Search the data for the string "potential" and extract every line where it appears.

————————

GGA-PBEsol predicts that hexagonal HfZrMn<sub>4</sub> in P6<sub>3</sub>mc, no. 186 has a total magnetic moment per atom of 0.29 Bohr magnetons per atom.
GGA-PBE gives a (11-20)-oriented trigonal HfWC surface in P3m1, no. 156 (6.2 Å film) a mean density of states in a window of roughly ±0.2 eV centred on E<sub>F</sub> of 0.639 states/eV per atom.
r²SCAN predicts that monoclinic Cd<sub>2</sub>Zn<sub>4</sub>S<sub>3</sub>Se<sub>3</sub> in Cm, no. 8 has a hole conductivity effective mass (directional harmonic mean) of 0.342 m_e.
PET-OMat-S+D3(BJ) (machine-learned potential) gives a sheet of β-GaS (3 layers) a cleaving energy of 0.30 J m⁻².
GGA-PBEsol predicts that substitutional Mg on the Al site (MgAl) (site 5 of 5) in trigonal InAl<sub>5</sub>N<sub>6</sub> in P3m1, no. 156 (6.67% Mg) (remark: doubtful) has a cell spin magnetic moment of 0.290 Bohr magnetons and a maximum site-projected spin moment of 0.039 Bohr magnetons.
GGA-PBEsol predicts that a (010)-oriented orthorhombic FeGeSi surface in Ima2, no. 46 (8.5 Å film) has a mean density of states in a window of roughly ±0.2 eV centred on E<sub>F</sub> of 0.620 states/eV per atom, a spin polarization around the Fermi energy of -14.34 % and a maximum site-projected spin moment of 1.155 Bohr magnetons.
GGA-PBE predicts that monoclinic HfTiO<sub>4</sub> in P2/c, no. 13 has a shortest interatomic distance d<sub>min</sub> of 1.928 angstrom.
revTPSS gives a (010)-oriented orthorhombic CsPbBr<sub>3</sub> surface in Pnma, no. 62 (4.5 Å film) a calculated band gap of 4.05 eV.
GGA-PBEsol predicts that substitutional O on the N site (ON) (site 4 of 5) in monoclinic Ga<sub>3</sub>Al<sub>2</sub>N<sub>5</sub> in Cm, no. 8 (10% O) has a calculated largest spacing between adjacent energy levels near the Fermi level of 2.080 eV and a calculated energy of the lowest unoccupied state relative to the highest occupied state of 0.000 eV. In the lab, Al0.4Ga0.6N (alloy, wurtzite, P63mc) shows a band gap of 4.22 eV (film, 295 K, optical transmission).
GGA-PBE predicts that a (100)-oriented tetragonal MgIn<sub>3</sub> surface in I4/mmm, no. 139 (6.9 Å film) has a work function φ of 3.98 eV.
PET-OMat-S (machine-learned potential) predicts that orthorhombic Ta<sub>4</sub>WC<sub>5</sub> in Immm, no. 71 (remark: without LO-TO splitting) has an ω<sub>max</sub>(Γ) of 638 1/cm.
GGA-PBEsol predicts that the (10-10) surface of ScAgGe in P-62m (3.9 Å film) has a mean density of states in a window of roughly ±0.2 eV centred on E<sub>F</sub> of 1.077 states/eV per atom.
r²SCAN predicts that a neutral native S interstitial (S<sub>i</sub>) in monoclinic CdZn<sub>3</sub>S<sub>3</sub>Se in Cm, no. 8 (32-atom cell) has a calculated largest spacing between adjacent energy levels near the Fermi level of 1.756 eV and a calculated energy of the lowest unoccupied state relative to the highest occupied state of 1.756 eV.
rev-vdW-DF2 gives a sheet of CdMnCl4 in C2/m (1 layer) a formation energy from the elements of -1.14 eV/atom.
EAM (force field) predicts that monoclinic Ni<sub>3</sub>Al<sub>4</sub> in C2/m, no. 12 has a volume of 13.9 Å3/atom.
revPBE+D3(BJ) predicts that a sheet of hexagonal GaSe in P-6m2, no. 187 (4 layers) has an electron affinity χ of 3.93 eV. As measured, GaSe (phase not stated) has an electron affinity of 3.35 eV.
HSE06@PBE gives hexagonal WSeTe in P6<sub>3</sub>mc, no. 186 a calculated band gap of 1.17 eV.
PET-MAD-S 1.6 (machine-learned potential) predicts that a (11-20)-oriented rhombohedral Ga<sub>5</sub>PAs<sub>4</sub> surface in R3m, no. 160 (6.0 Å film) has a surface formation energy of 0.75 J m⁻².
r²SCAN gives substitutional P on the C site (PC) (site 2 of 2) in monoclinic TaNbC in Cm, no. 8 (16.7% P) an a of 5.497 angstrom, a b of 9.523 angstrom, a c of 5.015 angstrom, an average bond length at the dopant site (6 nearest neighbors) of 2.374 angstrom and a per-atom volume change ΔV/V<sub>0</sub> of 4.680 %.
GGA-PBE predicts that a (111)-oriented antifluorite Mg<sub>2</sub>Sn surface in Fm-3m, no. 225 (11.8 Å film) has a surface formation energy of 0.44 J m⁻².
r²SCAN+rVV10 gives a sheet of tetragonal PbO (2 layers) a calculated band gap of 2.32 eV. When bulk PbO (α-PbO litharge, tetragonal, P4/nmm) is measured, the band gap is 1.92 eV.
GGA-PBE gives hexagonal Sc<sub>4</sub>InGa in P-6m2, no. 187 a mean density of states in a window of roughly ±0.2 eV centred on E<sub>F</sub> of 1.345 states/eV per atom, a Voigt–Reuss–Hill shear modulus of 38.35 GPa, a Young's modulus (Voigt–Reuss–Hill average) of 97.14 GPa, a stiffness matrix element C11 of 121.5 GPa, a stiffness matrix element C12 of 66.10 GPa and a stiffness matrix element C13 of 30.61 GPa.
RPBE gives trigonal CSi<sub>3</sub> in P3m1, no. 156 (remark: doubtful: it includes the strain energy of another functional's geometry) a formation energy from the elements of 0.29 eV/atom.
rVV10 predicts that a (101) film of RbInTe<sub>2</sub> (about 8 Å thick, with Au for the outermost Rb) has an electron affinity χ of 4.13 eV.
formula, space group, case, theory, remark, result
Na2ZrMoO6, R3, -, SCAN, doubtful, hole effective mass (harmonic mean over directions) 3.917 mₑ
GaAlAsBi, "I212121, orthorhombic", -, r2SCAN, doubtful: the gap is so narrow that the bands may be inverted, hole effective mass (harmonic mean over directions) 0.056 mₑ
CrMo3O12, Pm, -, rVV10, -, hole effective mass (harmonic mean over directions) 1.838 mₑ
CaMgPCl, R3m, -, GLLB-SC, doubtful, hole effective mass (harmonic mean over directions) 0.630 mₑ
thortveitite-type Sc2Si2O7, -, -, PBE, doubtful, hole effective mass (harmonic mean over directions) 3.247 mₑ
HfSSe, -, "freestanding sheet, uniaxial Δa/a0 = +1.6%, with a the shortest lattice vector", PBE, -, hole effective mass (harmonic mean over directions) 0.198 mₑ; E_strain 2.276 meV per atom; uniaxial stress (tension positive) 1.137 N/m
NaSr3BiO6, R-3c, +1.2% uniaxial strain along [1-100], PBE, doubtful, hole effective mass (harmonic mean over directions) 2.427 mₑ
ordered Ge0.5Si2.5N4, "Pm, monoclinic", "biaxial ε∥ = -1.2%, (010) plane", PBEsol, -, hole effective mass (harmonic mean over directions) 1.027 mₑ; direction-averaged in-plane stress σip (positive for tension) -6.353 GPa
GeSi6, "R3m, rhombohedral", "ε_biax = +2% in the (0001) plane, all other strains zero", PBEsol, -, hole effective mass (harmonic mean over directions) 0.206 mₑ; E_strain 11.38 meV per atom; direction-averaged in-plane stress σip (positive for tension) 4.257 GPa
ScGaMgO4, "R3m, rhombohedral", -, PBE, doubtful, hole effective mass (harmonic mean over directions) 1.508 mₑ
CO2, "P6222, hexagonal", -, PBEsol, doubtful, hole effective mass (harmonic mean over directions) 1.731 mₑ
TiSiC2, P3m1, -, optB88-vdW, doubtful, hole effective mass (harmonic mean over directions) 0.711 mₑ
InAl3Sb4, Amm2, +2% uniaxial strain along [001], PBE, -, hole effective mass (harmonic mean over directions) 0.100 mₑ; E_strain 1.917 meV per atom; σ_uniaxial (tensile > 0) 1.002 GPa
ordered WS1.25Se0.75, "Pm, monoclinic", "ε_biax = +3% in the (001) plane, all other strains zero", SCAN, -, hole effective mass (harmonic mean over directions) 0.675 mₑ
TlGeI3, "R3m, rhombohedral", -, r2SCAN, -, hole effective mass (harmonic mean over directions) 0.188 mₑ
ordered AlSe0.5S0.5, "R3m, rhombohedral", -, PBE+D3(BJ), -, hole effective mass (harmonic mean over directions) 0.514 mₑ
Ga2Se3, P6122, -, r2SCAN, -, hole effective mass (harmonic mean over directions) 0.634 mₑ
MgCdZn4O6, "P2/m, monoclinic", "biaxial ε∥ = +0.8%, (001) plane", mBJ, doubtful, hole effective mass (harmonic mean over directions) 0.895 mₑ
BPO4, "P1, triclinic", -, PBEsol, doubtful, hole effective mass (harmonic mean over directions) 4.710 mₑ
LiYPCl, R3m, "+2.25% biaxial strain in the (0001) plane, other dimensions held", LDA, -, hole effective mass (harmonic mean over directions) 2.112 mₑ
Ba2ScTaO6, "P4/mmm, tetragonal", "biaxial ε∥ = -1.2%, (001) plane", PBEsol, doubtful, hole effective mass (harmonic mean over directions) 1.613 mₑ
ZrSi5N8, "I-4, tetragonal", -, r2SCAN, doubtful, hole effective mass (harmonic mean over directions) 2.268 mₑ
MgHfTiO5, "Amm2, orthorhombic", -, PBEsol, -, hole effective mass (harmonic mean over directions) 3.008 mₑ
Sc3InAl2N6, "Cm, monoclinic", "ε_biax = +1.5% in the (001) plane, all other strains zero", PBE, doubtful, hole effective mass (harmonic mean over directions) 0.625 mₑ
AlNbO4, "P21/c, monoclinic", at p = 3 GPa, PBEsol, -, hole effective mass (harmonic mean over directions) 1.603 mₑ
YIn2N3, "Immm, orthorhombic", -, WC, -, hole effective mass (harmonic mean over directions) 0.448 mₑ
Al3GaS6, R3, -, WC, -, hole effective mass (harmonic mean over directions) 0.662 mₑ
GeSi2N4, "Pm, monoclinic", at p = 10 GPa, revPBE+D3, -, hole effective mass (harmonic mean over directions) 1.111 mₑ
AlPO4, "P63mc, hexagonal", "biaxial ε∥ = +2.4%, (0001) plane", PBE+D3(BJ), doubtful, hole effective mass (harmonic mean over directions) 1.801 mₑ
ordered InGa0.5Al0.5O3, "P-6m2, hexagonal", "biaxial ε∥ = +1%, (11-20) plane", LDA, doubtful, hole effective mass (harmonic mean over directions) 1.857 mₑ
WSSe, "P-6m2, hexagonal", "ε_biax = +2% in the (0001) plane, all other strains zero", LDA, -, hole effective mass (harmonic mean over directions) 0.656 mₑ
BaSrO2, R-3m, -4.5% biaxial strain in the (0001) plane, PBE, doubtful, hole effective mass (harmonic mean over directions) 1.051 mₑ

————————

Answer for this exercise =
PET-OMat-S+D3(BJ) (machine-learned potential) gives a sheet of β-GaS (3 layers) a cleaving energy of 0.30 J m⁻².
PET-OMat-S (machine-learned potential) predicts that orthorhombic Ta<sub>4</sub>WC<sub>5</sub> in Immm, no. 71 (remark: without LO-TO splitting) has an ω<sub>max</sub>(Γ) of 638 1/cm.
PET-MAD-S 1.6 (machine-learned potential) predicts that a (11-20)-oriented rhombohedral Ga<sub>5</sub>PAs<sub>4</sub> surface in R3m, no. 160 (6.0 Å film) has a surface formation energy of 0.75 J m⁻².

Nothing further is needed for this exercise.